Courses & Projects by Rob Marano

Week 9: Communication and Coordination

<- back to syllabus

Objective: This week we move from defining overall architectural styles to understanding the underlying mechanisms that allow geographically separated components to Communicate reliably and Coordinate their actions without a centralized clock. This session heavily maps to the theories presented in the van Steen & Tanenbaum Distributed Systems textbook.

📖 Reading Assignment: Before proceeding with this week’s exercises, please read Chapter 4 (Communication) and Chapter 6 (Coordination) in Distributed Systems (van Steen and Tanenbaum, Version 4.0.3x).


1. Communication in Distributed Systems

At the core of any distributed system is the ability to move data between nodes. While we have explored raw TCP/UDP sockets (Week 2/3), enterprise systems rely on higher-level abstractions.
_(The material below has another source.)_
0.6667, 0.1065], ["Ga", 0.8333, 0.1667, 0.1065], ["N", 0.1667, 0.6667, 0.1196], ["N", 0.3333, 1.0, 0.1196], ["N", 0.1667, 0.1667, 0.1196], ["N", 0.3333, 0.5, 0.1196], ["N", 0.5, 0.8333, 0.1196], ["N", 0.5, 0.3333, 0.1196], ["N", 0.6667, 0.6667, 0.1196], ["N", 0.8333, 1.0, 0.1196], ["N", 0.6667, 0.1667, 0.1196], ["N", 0.8333, 0.5, 0.1196], ["N", 0.0, 0.8333, 0.1196], ["N", 1.0, 0.3333, 0.1196], ["Ga", 0.1667, 0.6667, 0.1597], ["Ga", 0.3333, 1.0, 0.1597], ["Ga", 0.1667, 0.1667, 0.1597], ["Ga", 0.3333, 0.5, 0.1597], ["Ga", 0.5, 0.8333, 0.1597], ["Ga", 0.5, 0.3333, 0.1597], ["Ga", 0.6667, 0.6667, 0.1597], ["Ga", 0.8333, 1.0, 0.1597], ["Ga", 0.6667, 0.1667, 0.1597], ["Ga", 0.8333, 0.5, 0.1597], ["Ga", 0.0, 0.8333, 0.1597], ["Ga", 1.0, 0.3333, 0.1597], ["N", 0.0, 0.5, 0.1728], ["N", 0.1667, 0.8333, 0.1728], ["N", 0.0, 0.0, 0.1728], ["N", 0.1667, 0.3333, 0.1728], ["N", 0.3333, 0.6667, 0.1728], ["N", 0.3333, 0.1667, 0.1728], ["N", 0.5, 0.5, 0.1728], ["N", 0.6667, 0.8333, 0.1728], ["N", 0.5, 0.0, 0.1728], ["N", 0.6667, 0.3333, 0.1728], ["N", 0.8333, 0.6667, 0.1728], ["N", 0.8333, 0.1667, 0.1728], ["Ga", 0.0, 0.5, 0.2129], ["Ga", 0.1667, 0.8333, 0.2129], ["Ga", 0.0, 0.0, 0.2129], ["Ga", 0.1667, 0.3333, 0.2129], ["Ga", 0.3333, 0.6667, 0.2129], ["Ga", 0.3333, 0.1667, 0.2129], ["Ga", 0.5, 0.5, 0.2129], ["Ga", 0.6667, 0.8333, 0.2129], ["Ga", 0.5, 0.0, 0.2129], ["Ga", 0.6667, 0.3333, 0.2129], ["Ga", 0.8333, 0.6667, 0.2129], ["Ga", 0.8333, 0.1667, 0.2129], ["N", 0.1667, 0.6667, 0.226], ["N", 0.3333, 1.0, 0.226], ["N", 0.1667, 0.1667, 0.226], ["N", 0.3333, 0.5, 0.226], ["N", 0.5, 0.8333, 0.226], ["N", 0.5, 0.3333, 0.226], ["N", 0.6667, 0.6667, 0.226], ["N", 0.8333, 1.0, 0.226], ["N", 0.6667, 0.1667, 0.226], ["N", 0.8333, 0.5, 0.226], ["N", 0.0, 0.8333, 0.226], ["N", 1.0, 0.3333, 0.226], ["H", 0.3333, 1.0, 0.2469], ["H", 0.1667, 0.1667, 0.2469], ["H", 0.3333, 0.5, 0.2469], ["H", 0.5, 0.8333, 0.2469], ["H", 0.6667, 0.6667, 0.2469], ["H", 0.6667, 0.1667, 0.2469], ["H", 0.8333, 0.5, 0.2469], ["H", 0.0, 0.8333, 0.2469], ["H", 1.0, 0.3333, 0.2469], ["O", 0.4489, 0.5548, 0.7613], ["O", 0.0691, 0.0833, 0.7632], ["O", 0.8461, 0.6731, 0.6146], ["Ga", 0.7077, 0.0024, 0.749], ["Ga", 0.6884, 0.5085, 0.6278], ["O", 0.4909, 0.9515, 0.9613], ["O", 0.0251, 0.7211, 0.7631], ["O", 0.8426, 0.1841, 0.6142], ["O", 0.9987, 0.9965, 0.9623], ["N", 0.9334, 0.6231, 0.8146], ["Ge", 0.4532, 0.518, 0.896], ["Ga", 0.8175, 0.173, 0.6911], ["O", 0.6742, 0.8819, 0.6117], ["O", 0.3754, 0.1635, 0.6103], ["Ge", 0.3743, 0.5051, 0.6256], ["Ga", 0.7828, 0.4256, 0.6847], ["Ge", 0.1904, 0.0706, 0.8542], ["N", 0.7458, 0.2846, 0.7773], ["Ge", 0.6344, 0.5751, 0.6876], ["O", 0.1449, 0.9069, 0.8672], ["O", 0.1235, 0.1535, 0.8756], ["O", 0.1054, 0.3414, 0.9635], ["O", 0.8248, 0.1789, 0.9611], ["O", 0.6417, 0.4533, 0.6635], ["Ge", 0.6665, 0.218, 0.9096], ["Ge", 0.8123, 0.5695, 0.8441], ["Ga", 0.1365, 0.6001, 0.7312], ["N", 0.4725, 0.8809, 0.8538], ["O", 0.0378, 0.6919, 0.9141], ["O", 0.5266, 0.717, 0.812], ["Ge", 0.692, 0.1208, 0.7998], ["Ge", 0.8808, 0.6845, 0.7848], ["Ge", 0.649, 0.2512, 0.7449], ["O", 0.0068, 0.4695, 0.612], ["Ge", 0.0049, 0.8416, 0.6291], ["Ga", 0.2026, 0.0731, 0.7449], ["O", 0.6616, 0.4175, 0.8349], ["Ga", 0.4692, 0.3338, 0.9453], ["O", 0.7129, 0.362, 0.6139], ["O", 0.3594, 0.1617, 0.8426], ["O", 0.7068, 0.7421, 0.6744], ["Ga", 0.9572, 0.016, 0.7919], ["O", 0.0404, 0.4055, 0.7484], ["O", 0.4544, 0.9582, 0.6102], ["Ge", 0.7449, 0.8046, 0.8814], ["O", 0.3539, 0.0201, 0.6592], ["O", 0.2654, 0.2763, 0.7355], ["Ge", 0.3277, 0.0011, 0.624], ["N", 0.1608, 0.8528, 0.613], ["O", 0.3137, 0.751, 0.9082], ["O", 0.8737, 0.8467, 0.9112], ["O", 0.7052, 0.5839, 0.7742], ["O", 0.6183, 0.8195, 0.7573], ["O", 0.9134, 0.5114, 0.6564], ["O", 0.8433, 0.8244, 0.7927], ["Ga", 0.5254, 0.2947, 0.8579], ["O", 0.6373, 0.0435, 0.9125], ["O", 0.3312, 0.1889, 0.9637], ["N", 0.2985, 0.754, 0.7471], ["Ga", 0.8418, 0.0199, 0.6287], ["Ga", 0.6477, 0.0398, 0.8609], ["O", 0.1153, 0.4581, 0.921], ["Ge", 0.4413, 0.8125, 0.819], ["N", 0.8413, 0.1098, 0.7797], ["Ga", 0.2107, 0.8048, 0.7782], ["O", 0.8709, 0.7038, 0.9604], ["O", 0.0452, 0.6439, 0.7052], ["N", 0.3991, 0.4448, 0.9297], ["Ga", 0.9574, 0.0796, 0.8581], ["O", 0.5201, 0.2928, 0.7442], ["Ga", 0.3682, 0.9501, 0.7358], ["N", 0.0533, 0.5556, 0.8599], ["O", 0.8507, 0.322, 0.9144], ["O", 0.9469, 0.9058, 0.7141], ["O", 0.3925, 0.6647, 0.6107], ["O", 0.7052, 0.8619, 0.9588], ["O", 0.6054, 0.448, 0.9725], ["O", 0.2261, 0.3655, 0.6126], ["Ga", 0.9527, 0.7537, 0.7031], ["O", 0.1508, 0.1094, 0.6725], ["O", 0.7584, 0.2998, 0.7139], ["Ge", 0.0784, 0.5844, 0.8206], ["Ga", 0.3397, 0.614, 0.6829], ["Ge", 0.9606, 0.347, 0.9429], ["Ga", 0.6433, 0.8604, 0.6862], ["Ga", 0.6707, 0.0074, 0.9468], ["N", 0.9755, 0.977, 0.6155], ["N", 0.8229, 0.7175, 0.8636], ["O", 0.2194, 0.5097, 0.7116], ["O", 0.5784, 0.2676, 0.9308], ["O", 0.4804, 0.7358, 0.7062], ["N", 0.5746, 0.7096, 0.8959], ["Ge", 0.006, 0.6697, 0.9481], ["Ga", 0.5042, 0.8394, 0.6283], ["O", 0.7798, 0.2623, 0.663], ["O", 0.9662, 0.5, 0.9622], ["N", 0.0504, 0.8178, 0.666], ["N", 0.9499, 0.5746, 0.8677], ["O", 0.5291, 0.5051, 0.6115], ["Ge", 0.9292, 0.3181, 0.777], ["Ga", 0.3332, 0.8008, 0.9446], ["O", 0.547, 0.9001, 0.6619], ["O", 0.5272, 0.9691, 0.7969], ["O", 0.614, 0.197, 0.875], ["O", 0.0466, 0.0566, 0.8273], ["Ga", 0.6216, 0.6909, 0.7835], ["Ga", 0.9896, 0.7624, 0.8833], ["Ga", 0.9856, 0.0475, 0.6902], ["O", 0.5658, 0.062, 0.7422], ["O", 0.505, 0.4121, 0.8807], ["Ga", 0.0882, 0.662, 0.6658], ["O", 0.3232, 0.6459, 0.9622], ["O", 0.1718, 0.7963, 0.9623], ["O", 0.0307, 0.417, 0.8048], ["Ga", 0.4479, 0.7596, 0.8818], ["O", 0.2894, 0.991, 0.7676], ["O", 0.7522, 0.1606, 0.8328], ["Ga", 0.1393, 0.3307, 0.7268], ["Ga", 0.1692, 0.5742, 0.891], ["Ge", 0.2137, 0.9964, 0.6798], ["O", 0.3213, 0.5545, 0.8784], ["Ge", 0.8611, 0.8593, 0.9464], ["Ga", 0.4385, 0.6986, 0.7432], ["O", 0.7841, 0.58, 0.7048], ["O", 0.4913, 0.4919, 0.7075], ["O", 0.9954, 0.2127, 0.7044], ["O", 0.7312, 0.0089, 0.7118], ["N", 0.7795, 0.9761, 0.8691], ["Ga", 0.4529, 0.4137, 0.7414], ["Ge", 0.8603, 0.3514, 0.6306], ["N", 0.2571, 0.9986, 0.7149], ["Ga", 0.2633, 0.4728, 0.9438], ["N", 0.2486, 0.73, 0.8096], ["O", 0.8423, 0.0347, 0.6665], ["O", 0.415, 0.537, 0.6597], ["O", 0.2475, 0.6664, 0.6597]]}, "structure_after_r2scan": {"lattice_angstrom": [[9.567, 5.524, 0.0], [-9.567, 5.524, 0.0], [0.0, 0.0, 48.794]], "sites_fractional": [["Ga", 0.0053, 0.4986, 0.5755], ["Ga", 0.1676, 0.8346, 0.5748], ["Ga", 0.0027, 0.9992, 0.5772], ["Ga", 0.1747, 0.3361, 0.5757], ["Ga", 0.3401, 0.667, 0.5735], ["Ga", 0.3384, 0.1682, 0.5743], ["Ga", 0.5081, 0.5025, 0.5726], ["Ga", 0.6728, 0.8408, 0.5748], ["Ga", 0.4984, 0.9985, 0.5731], ["Ga", 0.6729, 0.3345, 0.575], ["Ga", 0.84, 0.6705, 0.5747], ["Ga", 0.8402, 0.1715, 0.5753], ["N", 0.1715, 0.6672, 0.5629], ["N", 0.3342, 0.9995, 0.5605], ["N", 0.1694, 0.1665, 0.563], ["N", 0.3403, 0.5013, 0.561], ["N", 0.5042, 0.8349, 0.5611], ["N", 0.5076, 0.3355, 0.5617], ["N", 0.6738, 0.6731, 0.5624], ["N", 0.8397, 0.0056, 0.5622], ["N", 0.6696, 0.1669, 0.5629], ["N", 0.8388, 0.5025, 0.5621], ["N", 0.0019, 0.8345, 0.5614], ["N", 0.0072, 0.3338, 0.5617], ["Ga", 0.1669, 0.6668, 0.5221], ["Ga", 0.3329, 0.9997, 0.5212], ["Ga", 0.1663, 0.1662, 0.5225], ["Ga", 0.3334, 0.4996, 0.5212], ["Ga", 0.5007, 0.8335, 0.5213], ["Ga", 0.5009, 0.333, 0.5215], ["Ga", 0.6683, 0.6683, 0.5217], ["Ga", 0.8349, 0.0012, 0.5221], ["Ga", 0.6673, 0.1668, 0.5219], ["Ga", 0.8344, 0.5007, 0.5219], ["Ga", 0.0002, 0.834, 0.5217], ["Ga", 0.0012, 0.3332, 0.5219], ["N", 0.0, 0.5, 0.5087], ["N", 0.1667, 0.8333, 0.5087], ["N", 0.0, 0.0, 0.5087], ["N", 0.1667, 0.3333, 0.5087], ["N", 0.3333, 0.6667, 0.5087], ["N", 0.3333, 0.1667, 0.5087], ["N", 0.5, 0.5, 0.5087], ["N", 0.6667, 0.8333, 0.5087], ["N", 0.5, 0.0, 0.5087], ["N", 0.6667, 0.3333, 0.5087], ["N", 0.8333, 0.6667, 0.5087], ["N", 0.8333, 0.1667, 0.5087], ["Ga", 0.0, 0.5, 0.4686], ["Ga", 0.1667, 0.8333, 0.4686], ["Ga", 0.0, 0.0, 0.4686], ["Ga", 0.1667, 0.3333, 0.4686], ["Ga", 0.3333, 0.6667, 0.4686], ["Ga", 0.3333, 0.1667, 0.4686], ["Ga", 0.5, 0.5, 0.4686], ["Ga", 0.6667, 0.8333, 0.4686], ["Ga", 0.5, 0.0, 0.4686], ["Ga", 0.6667, 0.3333, 0.4686], ["Ga", 0.8333, 0.6667, 0.4686], ["Ga", 0.8333, 0.1667, 0.4686], ["N", 0.1667, 0.6667, 0.4555], ["N", 0.3333, 1.0, 0.4555], ["N", 0.1667, 0.1667, 0.4555], ["N", 0.3333, 0.5, 0.4555], ["N", 0.5, 0.8333, 0.4555], ["N", 0.5, 0.3333, 0.4555], ["N", 0.6667, 0.6667, 0.4555], ["N", 0.8333, 1.0, 0.4555], ["N", 0.6667, 0.1667, 0.4555], ["N", 0.8333, 0.5, 0.4555], ["N", 0.0, 0.8333, 0.4555], ["N", 1.0, 0.3333, 0.4555], ["Ga", 0.1667, 0.6667, 0.4153], ["Ga", 0.3333, 1.0, 0.4153], ["Ga", 0.1667, 0.1667, 0.4153], ["Ga", 0.3333, 0.5, 0.4153], ["Ga", 0.5, 0.8333, 0.4153], ["Ga", 0.5, 0.3333, 0.4153], ["Ga", 0.6667, 0.6667, 0.4153], ["Ga", 0.8333, 1.0, 0.4153], ["Ga", 0.6667, 0.1667, 0.4153], ["Ga", 0.8333, 0.5, 0.4153], ["Ga", 0.0, 0.8333, 0.4153], ["Ga", 1.0, 0.3333, 0.4153], ["N", 0.0, 0.5, 0.4022], ["N", 0.1667, 0.8333, 0.4022], ["N", 0.0, 0.0, 0.4022], ["N", 0.1667, 0.3333, 0.4022], ["N", 0.3333, 0.6667, 0.4022], ["N", 0.3333, 0.1667, 0.4022], ["N", 0.5, 0.5, 0.4022], ["N", 0.6667, 0.8333, 0.4022], ["N", 0.5, 0.0, 0.4022], ["N", 0.6667, 0.3333, 0.4022], ["N", 0.8333, 0.6667, 0.4022], ["N", 0.8333, 0.1667, 0.4022], ["Ga", 0.0, 0.5, 0.3621], ["Ga", 0.1667, 0.8333, 0.3621], ["Ga", 0.0, 0.0, 0.3621], ["Ga", 0.1667, 0.3333,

1.1 Remote Procedure Calls (RPC)

The aim of RPC is to hide communication by making a remote function call look identical to a local function call.

1.2 Message-Oriented Communication

Unlike RPC’s synchronous, tightly-coupled nature, Message-Oriented Middleware (MOM) allows asynchronous decoupling.


2. Coordination and Synchronization

If multiple independent computers are working on a shared problem, how do they agree on the state of the world?

2.1 The Problem of Clock Synchronization

In a single machine, there is one CPU clock. In a distributed system, every computer has its own physical quartz clock. Over time, these clocks drift apart due to microscopic hardware differences.

2.2 Leader Election Algorithms

Many distributed systems require one node to act as a coordinator. If that coordinator crashes, the remaining nodes must elect a new one without human intervention.

  1. The Bully Algorithm: Every node has a numeric ID. When a node detects the leader is dead, it broadcasts an election message to nodes with higher IDs. If no higher node responds, it declares itself the leader (“bullying” the smaller nodes).
  2. The Ring Algorithm: Nodes are logically organized in a ring. An election message is passed around the ring, accumulating the IDs of all active nodes. Once it completes the circuit, the surviving node with the highest ID is elected as the new coordinator.

3. Apache ZooKeeper: Putting Theory into Practice

Implementing consensus algorithms (like Paxos or Raft) from scratch is notoriously difficult. Modern cloud-native architectures rely on highly consistent coordination services like Apache ZooKeeper (or etcd).

What is ZooKeeper?

ZooKeeper is a centralized open-source service for maintaining configuration information, naming, providing distributed synchronization, and offering group services over large clusters.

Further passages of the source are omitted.